571 P.2d 1370 (1977)

STATE of Utah, Plaintiff and Respondent, v. Farhad SOROUSHIRN, Defendant and Appellant.

Supreme Court of Utah.

November 16, 1977.

Attorney(s) appearing for the Case

William D. Marsh of Marsh & Marsh, Ogden, for defendant and appellant.

Vernon B. Romney, Atty. Gen., William W. Barrett, Asst. Atty. Gen., Salt Lake City, Robert L. Newey, Weber County Atty., Ogden, for plaintiff and respondent.

ELLETT, Chief Justice:

The appellant, a student from Persia, was charged with a felony in that he distributed for value a controlled substance, towit: marijuana.

The evidence showed that a police officer had enrolled in the same college as that attended by appellant for the sole purpose of finding those students who distribute drugs and marijuana. The narcotics officer lived at home but maintained a room in the college dormitory where the students believed he resided. He secured marijuana and threw "pot parties" in his room and in his car. He fraternized with the students. He made friends with a black student and urged him to obtain marijuana or, failing that, to put him (the officer) in contact with someone who could secure the substance.

The black student introduced the officer to the appellant, and they also became friends. When asked at trial if he ever had any indication that appellant was an individual who would get involved in selling marijuana, the officer replied, "I had no indication."

The officer took the black student and the appellant, in his own automobile, to a place in town to which he had been directed by the student. He gave appellant twenty dollars and asked him to get two bags of marijuana. The appellant went into the house and returned with the two bags and delivered them to the officer. Appellant was later charged with a crime in connection with this matter but it was dismissed.

For almost a week thereafter, the officer visited the appellant and importuned him to get more marijuana. On all occasions the appellant told the officer that the "contact" did not have any. Finally, on the eighth day after the first buy, the appellant, again at the importuning of the officer, rode with him to the home of the "contact" where the officer gave appellant forty dollars and requested that he buy four packages of marijuana. The appellant brought two bags and twenty dollars back to the car, saying that the wife of the contact told him that was all they could sell him.

The officer claimed that the two bags were for someone else and asked appellant to try to get the other two bags. On this second try, the appellant managed to get them. They then drove to appellant's room where the marijuana was handed over to the officer.

The officer testified that it was customary to give a procurer two or three "joints" as a courtesy when marijuana was secured; therefore, he permitted appellant to roll a couple of joints when requested to do so.
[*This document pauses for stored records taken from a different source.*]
ML estimates for real and hypothetical materials:

We ran ML-r2SCAN+rVV10 on Cs₃Nb₂Br₉ (space group #194) and found that its mean lattice thermal conductivity with one isotope of each element at 300 K by the Boltzmann equation in r2SCAN is 0.42 W/(m K).
We ran ML-r2SCAN meta-GGA on Tl₂Ca₂Pb₂Mg₃Ge₄Se₁₆ (space group #122) and found that its mean lattice thermal conductivity with one isotope of each element at 300 K by the Boltzmann equation in r2SCAN is 0.34 W/(m K).
We ran ML-r2SCAN meta-GGA on LiLa₂CuO₂Te₂ (space group #115) (300 K) and found that its isotopically pure lattice thermal conductivity is 2.77 W/(m K).
When Ti₂SnO₆ (space group #12) (300 K) is calculated with ML-r2SCAN+U, the isotopically pure lattice thermal conductivity is 9.0 W/(m K).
Task: estimate the ML-r²SCAN+rVV10 result for trigonal MgGe8Te2 in #164.
Answer: volume 25.3 Å³ per atom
# Predictions of a model fitted to DFT for materials that may not exist (not simulated directly)

monoclinic Er3Ta14Zn11Si11 (erbium tantalum zinc silicide) (space group P21/m, #11)
functional: ML-r²SCAN
Poisson ratio: 0.258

Task: estimate the ML-r2SCAN result for rhombohedral NdAl3(BO3)4 (R32, rhombohedral).
Answer: shear elastic modulus 90 GPa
Al₂Hf₅Si₂ [Cmce, no. 64] by ML-r2SCAN -> interband ε2 (0.75 eV) 39.0
Ag₁₂Al₃Mg [P4/mmm, no. 123] by ML-r2SCAN -> interband ε2 (0.75 eV) 22.1
CoPtRh [Imm2, no. 44] by ML-r2SCAN -> interband ε2 (0.75 eV) 78
Co₂FeGe₆Zn₁₈ [P-62m, no. 189] by ML-r2SCAN -> interband ε2 (0.75 eV) 42.6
According to ML-r²SCAN, the a-SiO2/a-HfO2 interface with Th–In oxide interlayer (cation ratio 75:25) (remark: a learned potential made the glass; this method failed a lab check; the HfO2 is largely crystalline) has a shift in threshold voltage of -0.30 V.

At the ML-r2SCAN+rVV10 with HSE06 band edges level, a Pt3Te4(0001) [R-3m] contact to CrN(100) [Fm-3m] (remark: this method failed a lab check) shows a Schottky barrier height for electrons of 0.7 eV.

At the ML-HSE level, GaSbO3 [No. 62] shows a formation energy of -1.5 eV/atom.

According to ML-r2SCAN with HSE06's shift, non-crystalline InSiS (atomic ratio In:Si:S = 53:26:21) (remark: a learned potential made the glass; this method failed a lab check) has a predicted Tauc band gap of 0.6 eV.

According to ML-PBE0, WBO3 [No. 8] (remark: without LO-TO splitting) has a top zone-centre optical mode of 1296 cm⁻¹.

At the ML model of a dielectric-dependent hybrid+SOC level, the β-Al0.25In0.25Ga1.5O3/β-(AlxGa1−x)2O3 (x = 0.75) heterojunction, strained to β-Ga2O3 (010) (remark: this method failed a lab check) shows a conduction-band edge of β-Al1.5Ga0.5O3 above that of β-Al0.25In0.25Ga1.5O3 of 1.5 eV.

At the ML-r²SCAN level, Mg3Ti8ZnFe4 [P-3m1] shows a Drude plasma energy ħΩ_p of 2.2 eV.

According to ML-r2SCAN+rVV10, SnS monolayer contacted by TaC(100) has an ideal work of separation (unrelaxed) of 0.8 J/m^2.

According to ML-r²SCAN, the (110) Ga6Si4Bi3Sb2As5 surface [No. 122] has an ionization potential (IP) of 4.8 eV.

At the ML-r2SCAN+rVV10 level, BaSb2O6(11-20) [P-31m] on GaN(100) [F-43m], coincidence cell 2 (remark: this method failed a lab check) shows an interfacial work of separation of 3.0 J/m^2.

At the ML model of the study of adsorption in HSE06 (starting from r2SCAN's structures) level, the (100) CrRh4CuAl2 surface [No. 123] shows an energy of hydrogen adsorption with the Heyd–Scuseria–Ernzerhof (HSE06) functional of -0.8 eV.

At the ML-r2SCAN+U level, CuMgCoF6 [No. 15] (T/K = 300) shows an isotopically pure κ_ph of 4 W m-1 K-1.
Surrogate-model predictions for possibly hypothetical materials

When Tm3As2S3 (space group P2/m) is calculated with ML-r²SCAN+rVV10 (remark: 4f levels left out), the estimated energy gap is 0.00 eV. When Sr6ZnMn2VO14 (space group P1, no. 1) is calculated with ML-r²SCAN+U, the estimated energy gap is 1.27 eV. We ran ML-r²SCAN+rVV10 on Lu2HgSiO6 (space group P-1, no. 2) and found that its estimated energy gap is 2.68 eV. When Na2V4O11 (space group P-1) is calculated with ML-r²SCAN+U+rVV10, the estimated energy gap is 2.18 eV. When Li10Ga2Mo2N5 (space group Pmmm, no. 47) is calculated with ML-r²SCAN, the estimated energy gap is 0.00 eV. We ran ML-r²SCAN on Mn21Sn3B2N10 (space group P4/mmm) and found that its estimated energy gap is 0.00 eV. We ran ML-r²SCAN+rVV10 on CaAgSF (space group P4/nmm, no. 129) and found that its estimated energy gap is 1.71 eV. We ran ML-r²SCAN on Ti3Ni2F10 (space group I4/m, no. 87) and found that its estimated energy gap is 0.25 eV.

This amounted to the evidence in the case. At the end of the trial, the trial judge made the following statement:

Insofar as the facts of the crime are concerned, the court believes that what has occurred is this: The court believes that the defendant stood ready, willing, and able to share with others possession and use and division of marijuana. The court is not convinced that he was necessarily in a position or made a habit of selling marijuana. The court believes that entrapment may operate through instrumentalities or other persons that the conduct of Eddie (the black student) is such that under the objective standard, it might take one who is willing to distribute marijuana not for sale and cause them to be involved in a valued distribution. In other words, I believe in this case entrapment is a partial defense. It may have a tendency of increasing the nature of the crime, for this reason the court finds him guilty, not guilty of entrapment insofar as the major offense is concerned because of entrapment, but finds that the conduct of entrapment, but finds that the conduct of entrapment [sic] in no way entrapped him into sharing possession and making division of marijuana. For that reason I find him guilty of the lesser offense of distributing not for value.

It is a bit difficult to understand just what His Honor meant by such an off-the-cuff explanation for his ruling. It seems to us that he thought the appellant was entrapped into making the purchase for the officer; but when he asked for, and received, two joints out of the four bags of marijuana, he was in possession of a controlled substance. By thus sharing in the possession, he was not entrapped; and, therefore, was guilty of the offense of distributing a controlled substance, but not for value.1

What is wrong here is that the appellant did not distribute the substance at all. It belonged to the officer and it was the officer who gave appellant a couple of joints and thereby made the distribution.

The court was correct in holding that appellant had been entrapped. He manifested no indication of being in the marijuana business; but at the importuning of the undercover officer, did act as his agent to buy from the real seller. There is nothing to suggest that the appellant would ever have dealt in marijuana except at the instance of and for the benefit of the officer.

We think that entrapment so permeated the entire matter that it also would include the two "joints" given to appellant by the narcotics officer.

The judgment is reversed and the case remanded to the trial court with instructions to find the appellant not guilty. No costs are awarded on this appeal.



1. See U.C.A. 1953, 58-37-8(1)(a)(ii).